Empirical claims being an entire branch of philosophy. Proving that you're "axiom" isn't primary and it IS reducable and must be reduced if we are to base any knowledge off of it.


Duuuuuude... I cannot believe what you did here...
Would you like to see the whole quote including the bit you cut out?
Strafio wrote:
You're right that more complex questions can't be directly answered by a linguistic analysis, especially ones that involve empirical claims. However, the methods we use to go about tackling such questions are all rooted in the foundations of philosophy that are summed up by our linguistic capabilities.

What I conceded was that empirical claims don't follow a priori from my foundations. It's not a big concession because empirical claims aren't supposed to follow a priori from philosophical foundations. What do follow a priori from philosophical foundations are the methods on how to go about dealing with and organizing empirical experience. Now, unless you think that our empirical truths should follow a priori from our foundations then I don't think we have a problem here.

cheezues wrote:
All you've said is that philosophy has nothing to do with living. Living is "beside the point" lets philosophize! Get real please.

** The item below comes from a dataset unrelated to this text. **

Simulation summary

transition-state theory on rev-vdW-DF2//r2SCAN+rVV10 gives the reaction O-H* + Ru(dmbd)(CO)3 → O-Ru(CO)3(dmbd·H)* (Ru(dmbd)(CO)3 = tricarbonyl(2,3-dimethylbutadiene)ruthenium) at a full inhibitor layer of (dimethylamino)trimethylsilane (bound by SiMe3(NMe2) + H* → SiC3H9* + C2H7N; 2.8 per nm²), less one molecule per cell, on amorphous SiO₂ with 4.1 OH per 100 Å² of surface (supercell area 1.45 nm², p_gas = 10 Pa) (remark: not checked against measurements; one patch of a glass that a learned potential made; the product can fall back, so it assumes a further step that takes 1 s; the slab has a lower form; with estimated vibrations) a log10 of the net rate per site in s⁻¹, ignoring competing reactions (150 °C) of -23.9, a log10 of the net rate per site in s⁻¹, ignoring competing reactions (250 °C) of -22.1 and a log10 of the net rate per site in s⁻¹, ignoring competing reactions (350 °C) of -21.2.

transition-state theory on HSE06-D3(BJ)//r2SCAN+rVV10 predicts that the reaction aniline → NHPh* + H* (by N-H scission) on amorphous Al₂O₃ with 7.2 OH per 100 Å² of surface (supercell area 1.11 nm², p_gas = 10 Pa) (remark: r2SCAN+rVV10 missed its lab check on sticking probabilities; one patch of a glass that a learned potential made; other bonds change too; the product can fall back, so it assumes a further step that takes 1 s; the slab has a lower form; with estimated vibrations) has a log10 of the net rate per site in s⁻¹, ignoring competing reactions (150 °C) of -8.0, a log10 of the net rate per site in s⁻¹, ignoring competing reactions (250 °C) of -7.1, a log10 of the net rate per site in s⁻¹, ignoring competing reactions (350 °C) of -8.2 and a log10 of the net rate per site in s⁻¹, ignoring competing reactions (450 °C) of -9.0.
Computed values

Within r2SCAN+rVV10, a surface Ru atom (bonded to 9 Ru, and to N of the adsorbate; 0.1 Å above the adsorbate-free surface's top heavy atom) beside intact adsorbed HNMe2 on bare Ru(0001) (coverage 0.99 per nm²) is found to have a min. Ru-Ru bond distance of 2.62 Å, a longest Ru–Ru bond length of 2.73 Å and a Ru–N(ads) bond length of 2.23 Å.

Also, you keep talking about the base of philosophy, and you seem to disconnect that basis from being something outside of human beings. I think that if the basis of philosophy is something exclusive to humanity then it's hardly objective nor comprehensive.


You've completely misunderstood me but seeing as my attempts to lay out my philosophy were brief, it's perhaps not your fault. I'm sure you're familiar with Descartes Meditations where he came out with the 'Cogito Ergo Sum' statement, where he was looking for a foundation to his philosophy, the ultimate standard by which his other beliefs could be measured. The foundations that he could infer his other beliefs from. This is what we're both doing here.

I don't know how you manage to get a Philosophy out of your axioms as you've already admitted that you can't infer language from them, but I'll let you lay out your system in full later. Here I'll explain how I start with "Language is as I understand it" and build the rest of philosophy from it.

"Language is as I understand it" - necessarily true else this sentence wouldn't be possible. So what can be infered from it? We can infer all the conditions necessary for language. That includes that I'm a conscious being with these linguistic capabilities and that I exist. What's more, it implies a grasp of all the concepts I have a linguistic grasp of because without these things, the necessarily true statement above wouldn't be true.

It is analysing these concepts that grounds the other areas of philosophy.

Logic and Mathematical Methods
To understand a word is to know the rules of its use.
When you know how to correctly apply the word 'not' & 'and', the law of non-contradiction follows. The law of identity is basically the rules of using the word 'is'.
Mathematics is more of the same.
Once you know the rules of counting and addition, 2+2=4 is a clear result of those rules. So from the fact that Language is as I understand it my grasp of the basic rules of my language give me Logic and Mathematical Methods

Metaphysics and Epistemology
My ability to describe the world around me implies that I have grasped its basic structure. I know what causes, properties, laws of nature are and can investigate my understanding of these concepts and that is my study of metaphysics. Note that such investigations will alter my understanding of the words, but this will be a matter of fine-tuning, rather than radical change.
With our grasp of the nature of existence, we can apply methods to dealing with and organizing our experience. It determines what the contingent possibilities are, allowing us to use thought experiments and mathematical methods to organise and evaluate experience we get.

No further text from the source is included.